Unusual, weird, and interesting sports

On a safari in Nepal, Phil Noble discovered the sport of elephant polo.

“Incredible, absolutely incredible,” said Noble, who visited Nepal in 1999 to take photographs for a travel feature for the Press Association, the British wire service.

“There were seven elephant polo teams there from all over the world, and an umpire riding a massive bull elephant who rode around ensuring fair play,” said Noble, 32, who joined Reuters in 2006. “There were two other guys running around the field removing any elephant dung dropped on either goal line which could have prevented a goal from being scored.”

Through his camera lens, Noble has seen some of the wackiest sports on the planet.

In August 2006, he was in Wales to shoot the bog-snorkeling world championship, which featured 100 contestants — some wearing pajamas — with snorkels and flippers in a muddy trench about 150 feet long and 4 feet deep. Rules governing the sport forbid using conventional strokes.

“People of all ages, of all sizes, jumped into this smelly trench and tried to get from one end to the other as fast as they could,” Noble said. “Spectators were cheering wildly when a woman who weighed about 400 pounds jumped into the mud, and they cheered one man who jumped in wearing a fairy-godmother costume, and another who wore a Superman cape.”

One of Noble’s photographs of bog snorkeling is included in a recently published book, “Reuters Sports in the 21st Century” (Thames & Hudson).

“Like Phil, many of our photographers have a passion to cover the quirkier side of sports,” said Jassim Ahmad, a photo editor at Reuters who managed production of the book. “When we were putting this book together, it was unbelievable to learn of all the weird, wonderful sports going on in the world.”

Noble, who lives with his wife, Paula, and their two children in Manchester, England, has zoomed in on his share of oddball sports in his home country. He once covered a cheese-rolling championship in Summerbee, where participants clench large wheels of cheese between their legs before releasing them down a hill and giving chase.

“The cheese wheel is about the size of a soccer ball, and the first guy who catches his cheese wins,” Noble said. “But the hill is so steep, it’s actually quite dangerous. In fact, an ambulance crew waits at the bottom of the hill, just in case.”

Noble has also covered sheep racing in Wales and toe wrestling in England.

“Obviously, you cannot ride sheep,” Noble said. “So people knit jockeys out of wool and fasten the knitted jockeys to the sheep and race them on a course made out of bales of hay.

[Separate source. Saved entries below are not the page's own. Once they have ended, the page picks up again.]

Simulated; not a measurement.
{"formula": "HfOsSi", "space_group": "Ima2", "property": "plasma frequency and Fermi velocity", "method": {"name": "r²SCAN", "program": "The DFT code and BoltzTraP2 26.3.1", "known_error": "In our tests on 28 metals, its plasma frequencies missed the measured ones by 13% in the median and were mostly too high, most of all in the magnets Fe and FeSn, at 1.7 and 2.6 times the measured."}, "notes": ["BoltzTraP2 interpolated the bands from 320 irreducible k-points. The sums over the Fermi surface are at 300 K, without spin–orbit coupling. The plasma frequency is Drude's, unscreened. All electrons are taken to have one mean free path λ, which isn't calculated. Correlations that make electrons heavier are left out."], "values": {"plasma_frequency_eV": 2.46, "rms_fermi_velocity_1e5_m_per_s": 3.86, "resistivity_times_mean_free_path_1e-16_ohm_m2": 33.9, "lowest_plasma_frequency_eV": 1.6, "highest_plasma_frequency_eV": 3.57, "resistivity_times_mean_free_path_along_best_axis_1e-16_ohm_m2": 18.0, "resistivity_times_mean_free_path_along_worst_axis_1e-16_ohm_m2": 70.8}, "structure": {"cell": {"a": 7.383, "b": 11.429, "c": 6.633}, "sites": [["Hf", "4b", 0.25, 0.0032, 0], ["Hf", "4b", 0.25, 0.2201, 0.3556], ["Hf", "4b", 0.25, 0.6976, 0.8781], ["Os", "4a", 0, 0, 0.3337], ["Os", "8c", 0.0271, 0.6243, 0.2049], ["Si", "4b", 0.25, 0.0252, 0.5888], ["Si", "8c", 0.0063, 0.6674, 0.5789]], "relaxed_in": "r²SCAN", "starting_structure": "a calculated one from the Materials Project"}, "ground_state": {"method": "r²SCAN", "program": "dft", "energy_above_hull_meV_per_atom": 0, "magnetic_order": "none"}, "notes_on_the_results": {"notes": ["The plasma frequency is 3.57 eV along a, 1.68 along b and 1.60 along c, with a root mean square of 2.46. On their own k-mesh, these sums have 0.24 states per eV and atom at the Fermi level.", "The resistivity times λ is 18.0 × 10⁻¹⁶ Ω m² along a, 52.9 along c and 70.8 along b, with a harmonic mean of 33.9."]}, "run_times": {"this_property": ["r²SCAN single point with band energies, 5 runs (18 atoms, 180 k-points): from 26 s (bands at 54 k-points) to 1.7 min (bands at 320 k-points) on 16 vCPUs (AMD EPYC), summing to 5.5 min.", "BoltzTraP2, band interpolation and Boltzmann transport, 3 runs (18 atoms, 6 bands): from 2 s (129 irreducible k-points) to 4 s (320 irreducible k-points) on 4 vCPUs (AMD EPYC), summing to 9 s.", "Together these used 89 vCPU-minutes."]}}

-11.561], [-8.358, 5.806, -11.451], [-10.416, 7.434, -11.403], [-4.19, 4.449, -9.487], [-8.312, 4.432, -9.385], [-0.026, 4.462, -9.344], [-2.075, 3.057, -9.462], [-8.342, 10.355, -9.308], [-2.066, 8.929, -9.428], [-10.473, 9.028, -9.35], [-6.243, 9.003, -9.339], [-4.167, 5.753, -7.346], [-8.335, 5.796, -7.305], [-0.004, 5.824, -7.282], [-8.354, 11.76, -7.265], [-2.1, 1.509, -7.333], [-2.1, 7.376, -7.32], [-10.418, 7.39, -7.305], [-6.239, 7.362, -7.306], [-8.351, 4.429, -5.22], [-6.264, 8.96, -5.22], [-4.176, 4.429, -5.22], [-6.264, 3.055, -5.22], [-8.351, 10.334, -5.22], [2.088, 3.055, -5.22], [0.0, 4.429, -5.22], [-2.088, 3.055, -5.22], [-8.351, 5.803, -3.132], [-6.264, 7.381, -3.132], [-4.176, 5.803, -3.132], [-2.088, 7.381, -3.132], [-8.351, 11.708, -3.132], [-10.439, 7.381, -3.132], [0.0, 5.803, -3.132], [-2.088, 1.476, -3.132], [-8.351, 4.429, -1.044], [-6.264, 8.96, -1.044], [-4.176, 4.429, -1.044], [-6.264, 3.055, -1.044], [-8.351, 10.334, -1.044], [2.088, 3.055, -1.044], [0.0, 4.429, -1.044], [-2.088, 3.055, -1.044], [-8.351, 5.803, 1.044], [-6.264, 7.381, 1.044], [-4.176, 5.803, 1.044], [-2.088, 7.381, 1.044], [-8.351, 11.708, 1.044], [-10.439, 7.381, 1.044], [0.0, 5.803, 1.044], [-2.088, 1.476, 1.044], [-8.351, 4.429, 3.132], [-6.264, 8.96, 3.132], [-4.176, 4.429, 3.132], [-6.264, 3.055, 3.132], [-8.351, 10.334, 3.132], [2.088, 3.055, 3.132], [0.0, 4.429, 3.132], [-2.088, 3.055, 3.132], [-8.351, 5.803, 5.22], [-6.264, 7.381, 5.22], [-4.176, 5.803, 5.22], [-2.088, 7.381, 5.22], [-8.351, 11.708, 5.22], [-10.439, 7.381, 5.22], [0.0, 5.803, 5.22], [-2.088, 1.476, 5.22], [0.096, 4.388, 7.233], [-8.429, 10.286, 7.27], [-8.32, 4.449, 7.309], [-6.292, 9.048, 7.268], [-4.187, 4.47, 7.33], [-2.045, 3.114, 7.261], [-2.066, 8.944, 7.329], [-10.438, 8.749, 7.476], [0.199, 5.853, 9.204], [-8.363, 11.603, 9.357], [-4.271, 6.058, 9.306], [-8.383, 5.839, 9.386], [-1.987, 1.592, 9.408], [-6.342, 7.634, 9.462], [-1.942, 7.429, 9.482], [-10.522, 7.346, 9.812], [-2.002, 4.416, 10.49], [-7.874, 4.308, 11.359], [-9.241, 10.204, 11.35], [0.825, 4.852, 11.446], [-5.89, 9.15, 11.697], [-4.267, 5.279, 11.719], [-8.215, 7.517, 12.271], [-0.887, 1.422, 12.37], [-2.392, 7.586, 12.498], [0.398, 6.872, 13.109], [-7.659, 10.671, 13.209], [-0.954, 4.625, 13.202], [-6.75, 5.065, 13.447], [-5.313, 7.065, 13.203], [-10.852, 7.05, 13.434], [-3.628, 3.844, 14.144], [1.952, 3.983, 14.213], [-5.097, 9.826, 14.399], [1.978, 6.921, 15.042], [-9.12, 6.924, 15.098], [-2.272, 9.102, 15.072], [-3.736, 7.118, 15.128], [-0.852, 3.071, 15.125], [-7.933, 9.068, 15.163], [-6.419, 6.28, 16.136], [-11.995, 6.223, 16.113], [-0.865, 6.26, 15.938], [-5.015, 3.508, 16.97], [-6.426, 9.4, 17.051], [0.615, 3.466, 16.985], [-3.589, 5.441, 16.898], [-9.247, 5.49, 17.071], [1.819, 5.553, 17.053], [-9.172, 8.588, 17.96], [-2.204, 2.702, 17.838], [-3.605, 8.61, 17.894], [-7.723, 5.776, 18.865], [3.466, 5.773, 18.788], [-2.218, 5.883, 18.81], [-6.335, 7.758, 18.822], [0.532, 1.944, 18.85], [-0.796, 7.829, 18.793], [0.612, 5.108, 19.793], [-4.943, 5.017, 19.73], [-6.339, 10.967, 19.89], [-10.488, 8.179, 20.684], [-3.456, 2.24, 20.656], [-4.996, 8.188, 20.782], [-9.194, 10.261, 20.74], [-2.136, 4.291, 20.645], [-7.67, 4.182, 20.685]]}}], "notes_on_the_results": {"notes": ["at electron barriers under 0.19 eV the Fermi level is inside r²SCAN's own conduction band, whose electrons may hold the barrier up", "the search could add or remove atoms at the chemical potentials given, as if from a reservoir, and the interface energy includes what that gained; had the two crystals been their only source, with pure elements left over or the alloy's proportions shifted, the same cells would give 0.77 J/m², or less if those elements reacted in turn"]}, "run_times": ["structure search with the learned potential PET-MAD, 5 runs (155 to 158 atoms): 661 to 949 s each on 16 vCPUs (AMD EPYC).", "r²SCAN relaxation in our DFT code, 4 runs (155 to 157 atoms): 226 to 421 s each on 16 vCPUs (AMD EPYC, Intel Xeon).", "r²SCAN single point in our DFT code (155 atoms): 447 s on 60 vCPUs (Intel Xeon).", "r²SCAN single point in our DFT code, 3 runs (156 to 157 atoms): 104 to 132 s each on 60 vCPUs (AMD EPYC, Intel Xeon)."]}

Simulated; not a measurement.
{"step": "cyclo[CCCH(O)CHCHCH]* → CHCHCHCCCHO*", "face": "Rh(211)", "about": "Part of a network of reactions for the thermal atomic layer deposition of Rh on itself. The slab was cut from the crystal at rev-vdW-DF2's lattice (a = 3.811 Å), and is 8.4 Å thick, with its lowest 50% of atoms held. It has (111) terraces three atoms wide, between (100) steps. In rev-vdW-DF2's tests of this slab with Cl, CO and an adatom, a finer k-mesh than the energies' moved an energy of adsorption by up to 0.02 eV (1.3%), a wider cell (where the site was the same) by 0.006 eV (0.4%), and more held layers by 0.03 eV (1.7%), where the percentages are of those energies' mean size. The clean slab has no moment in rev-vdW-DF2, but r²SCAN+rVV10 has a magnetic state that is 2 meV an atom lower, which isn't used.", "method": "Plane-wave PAW DFT in our DFT code. rev-vdW-DF2 made the structures and vibrations, from starts that learned potentials proposed, and r²SCAN+rVV10, optB88-vdW and RPBE are single points on those structures. optB88-vdW is close kin to rev-vdW-DF2, so their agreement shows little, and RPBE has no dispersion, so it binds large fragments too weakly. A star marks what is adsorbed. Each fragment is alone in its cell on a clean face, where a film that grows is crowded and rough. Energies are electronic, with no zero-point energy unless they say so. The slab is Rh72, with its lowest 36 atoms held, in a cell of 1.07 nm² by 25 Å, with a dipole correction. Its k-mesh is 2×2 shifted for structures and 3×3 for energies, which are extrapolated from a Gaussian smearing of 0.2 eV. Each energy had a search for lower electronic states. rev-vdW-DF2's also tested for a magnet, and the other methods have spin only where it found one. Reactants and products are each at their lowest found, and apart, from runs that aren't among those timed here. Atoms count as bonded within 1.22 times the sum of their covalent radii plus 0.1 Å, and hollows of different stacking aren't told apart.", "search": "The learned potential PET-MAD began 18 scans and 40 guesses with the bonds half made, and refined the lowest, which it also tried at 24 other places. Another learned potential climbed from 32 copies of the lowest tops. DFT tried 2 of the lowest paths, and a lower one may exist. Moves between sites and conformers are taken to be faster than the step. One calculator jumped between all these structures, which is the likely cause of any warning on its trajectory's energy.", "known_errors": ["Against 15 barriers of small molecules on Ru, Rh, Ir and NiAl, derived from measurements (three are those of functionals that match molecular beams, one of them RPBE), the mean absolute error was 0.41 eV (46% of the mean size) in rev-vdW-DF2, 0.50 (55%) in r²SCAN+rVV10, 0.35 (39%) in optB88-vdW and 0.16 (18%) in RPBE. On average rev-vdW-DF2 put the 7 from the gas 0.56 eV (77%) too low, the 5 splittings on the surface 0.29 eV (31%) too low and the 3 recombinations 0.28 eV (22%) too high. In rev-vdW-DF2, 29 differences between them of over 0.2 eV (0.87 on average) were 58% off, and 86% had the right sign. So rev-vdW-DF2 missed our pass mark (0.2 eV and 25%, with differences under 50% off and 85% right in sign). RPBE met it. Trends between faces are barely tested. No measured case had a halogen, a precursor or a large ligand, or was on Mo or a silicide.", "A random 162 steps were searched again on PET-MAD alone, about three times as hard and from another seed. In rev-vdW-DF2 its top was over 0.1 eV lower (about 14% of a typical barrier) in 24, and that much higher in 11. Only 10 of the lower ones were converged saddles that lead to the products, and those were at most 0.5 eV lower.", "As a test of the program alone, VASP made r²SCAN+rVV10 single points on the same structures for 83 steps of smaller fragments without spin. Its barriers differed from our DFT code's by a mean 0.003 eV (0.5% of their mean size), and by at most 0.01."], "outcome": "The top is a saddle that was converged on DFT's forces, with a negative curvature along its mode. DFT relaxations from its two sides gave the structures before and after it.", "top_above_the_reactants_eV": {"rev-vdW-DF2": 0.9, "r²SCAN+rVV10": 0.97, "optB88-vdW": 0.85, "RPBE": 0.77, "range": "0.20 eV, 23% of their mean size (0.12 eV without RPBE)"}, "reaction_energy_eV": {"rev-vdW-DF2": -0.16, "r²SCAN+rVV10": -0.13, "optB88-vdW": -0.18, "RPBE": -0.24, "range": "0.11 eV, 62% of their mean size (0.05 eV without RPBE)", "signs": "agree"}, "rates": {"about": "By transition-state theory, at kT/h over the highest in free energy of the top and the two sides, with no tunnelling, diffusion or count of equivalent paths. Where two fragments meet, a constant is per site, and is to be multiplied by both coverages. The adsorbate's atoms vibrate harmonically on a rigid slab, with imaginary modes and those under 50 cm⁻¹ raised to that, which understates the entropy of what is loosely bound.", "°C": [200, 300, 400], "forward": {"rev-vdW-DF2_zero_point_change_to_the_top_eV": -0.11, "rev-vdW-DF2_prefactor_over_the_top_at_300_°C_per_s": "2.3e+13", "log10_rate_constant_per_s": {"rev-vdW-DF2": [4.8, 6.4, 7.5], "r²SCAN+rVV10": [4.0, 5.8, 7.0], "optB88-vdW": [5.3, 6.8, 7.8], "RPBE": [6.2, 7.5, 8.5], "range": [2.2, 1.7, 1.5], "range_without_RPBE": [1.3, 1.0, 0.8]}}, "backward": {"rev-vdW-DF2_zero_point_change_to_the_top_eV": -0.01, "rev-vdW-DF2_prefactor_over_the_top_at_300_°C_per_s": "3.6e+12", "log10_rate_constant_per_s": {"rev-vdW-DF2": [1.4, 3.3, 4.7], "r²SCAN+rVV10": [0.9, 2.9, 4.4], "optB88-vdW": [1.7, 3.6, 4.9], "RPBE": [1.9, 3.8, 5.1], "range": [1.0, 0.9, 0.7], "range_without_RPBE": [0.8, 0.7, 0.5]}}}, "in_rev-vdW-DF2": {"apart": {"cyclo[CCCH(O)CHCHCH]*": "O to 2 Rh; C to 2 Rh (×2); C to 1 Rh (×3)", "CHCHCHCCCHO*": "C to 2 Rh (×3); C to 1 Rh (×2); O to 1 Rh"}, "along_the_path": {"before": {"eV_against_the_top_on_the_structures_mesh": -0.8, "parting_C2–C10_Å": 1.54, "bonded": "O to 1 Rh; C to 2 Rh (×3); C to 1 Rh (×2)"}, "top": {"eV_against_the_top_on_the_structures_mesh": 0.0, "parting_C2–C10_Å": 2.16, "bonded": "O to 1 Rh; C to 2 Rh (×2); C to 1 Rh (×3)"}, "after": {"eV_against_the_top_on_the_structures_mesh": -0.76, "parting_C2–C10_Å": 3.48, "bonded": "O to 1 Rh; C to 2 Rh (×3); C to 1 Rh (×2)"}}, "at_the_top": {"bonds_to_the_slab_Å": {"O1–Rh(s)": [2.04], "C4–Rh(s)": [2.08, 2.14], "C5–Rh(s)": [1.95, 2.29], "C6–Rh(s)": [2.28], "C8–Rh(s)": [2.17], "C10–Rh(s)": [1.96]}, "own_bonds_Å": {"O1–C2": 1.3, "C2–C4": 1.48, "C4–C5": 1.42, "C5–C6": 1.45, "C6–C8": 1.47, "C8–C10": 1.43}, "bader_charge_e": -0.8, "bader_charges_e": {"O1": -1.05, "C2": 0.72, "C4": -0.19, "C5": -0.18, "C6": -0.07, "C8": -0.1, "C10": -0.18}, "work_function_eV": {"clean": 5.15, "with_it": 4.64}, "d_band_centre_of_the_bonded_atoms_when_clean_eV": -1.75, "largest_move_of_a_slab_atom_Å": 0.19, "wavenumbers_cm-1": "423i 120 174 204 276 286 347 362 383 417 458 515 522 617 697 753 798 852 879 894 937 1023 1075 1149 1231 1260 1288 1310 1344 2895 2970 3000 3024", "structure_Å": "O1 0.00 0.00 1.59; C2 -0.46 1.22 1.66; H3 -0.41 1.64 2.68; C4 -0.37 2.24 0.60; C5 -1.28 3.32 0.52; C6 -2.63 3.48 1.02; H7 -2.92 4.48 1.36; C8 -3.25 2.36 1.74; H9 -3.89 2.64 2.59; C10 -2.61 1.08 1.75; H11 -2.73 0.42 2.61; Rh(s) -0.36 -1.31 0.07; Rh(s) -1.07 2.00 -1.34; Rh(s) 1.34 2.84 -0.54; Rh(s) -0.67 4.70 -0.72; Rh(s) -3.15 3.75 -1.18; Rh(s) -4.61 1.93 0.09; Rh(s) -2.60 0.18 0.00"}}, "run_times": ["a search for a fragment's poses with the learned potential PET-MAD (83 atoms): 1,034 s on 16 vCPUs (Intel Xeon).", "a search for a step's saddles with the learned potential PET-MAD (83 atoms): 1,046 s on 16 vCPUs (Intel Xeon).", "rev-vdW-DF2 search for a saddle and its ends in our DFT code, with the learned potential PET-MAD choosing the steps (83 atoms): 942 s on 16 vCPUs (Intel Xeon).", "rev-vdW-DF2 relaxation of a slab in our DFT code (72 atoms): 34 s on 16 vCPUs (AMD EPYC).", "rev-vdW-DF2 single point on a slab in our DFT code, with a search for lower electronic states, 3 runs (72 to 83 atoms): 25 to 918 s each on 16 vCPUs (AMD EPYC, Intel Xeon).", "r²SCAN+rVV10 single point on a slab in our DFT code, with a search for lower electronic states, 2 runs (72 to 83 atoms): 122 to 149 s each on 16 vCPUs (AMD EPYC).", "optB88-vdW single point on a slab in our DFT code, with a search for lower electronic states, 2 runs (72 to 83 atoms): 38 to 179 s each on 16 vCPUs (AMD EPYC, Intel Xeon).", "RPBE single point on a slab in our DFT code, with a search for lower electronic states, 2 runs (72 to 83 atoms): 29 to 124 s each on 16 vCPUs (AMD EPYC).", "searches for saddles and their ends with a learned potential, and not DFT (83 atoms): 24 s on one shared H100.", "rev-vdW-DF2 force constants of an adsorbate by finite differences in our DFT code, 2 runs (83 atoms): 847 to 2,050 s each on 16 vCPUs (Intel Xeon)."]}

It’s sort of like a rodeo, but on a smaller scale.”

Noble has his sights set on covering a number of other little-known championship events in England and beyond, including cricket matches on ice, lawn mower racing and desert golf.

“When I golf, I have a habit of finding bunkers,” Noble said, laughing. “As much time as I spend hitting out of sand traps, I would give Tiger Woods a run for his money in desert golf.”

Although he has photographed “everyone in England from Prince Charles to David Beckham,” Noble says he gets great satisfaction in “covering people you can actually relate to.”

“When it comes to covering mainstream politics or sports, you can’t get anywhere near most celebrities for a little conversation or to get to know them a bit, because they are always off limits,” he said. “One of the best parts of my job is that I do get to meet regular people, like the men and women who compete in these lesser-known sports.

“Take the winners of the bog-snorkeling and cheese-rolling events. Except for the fact that one of them dived into a smelly, muddy swamp and the other chased a cheese wheel down a steep hill in order to become world champions, they are really no different than you and me.”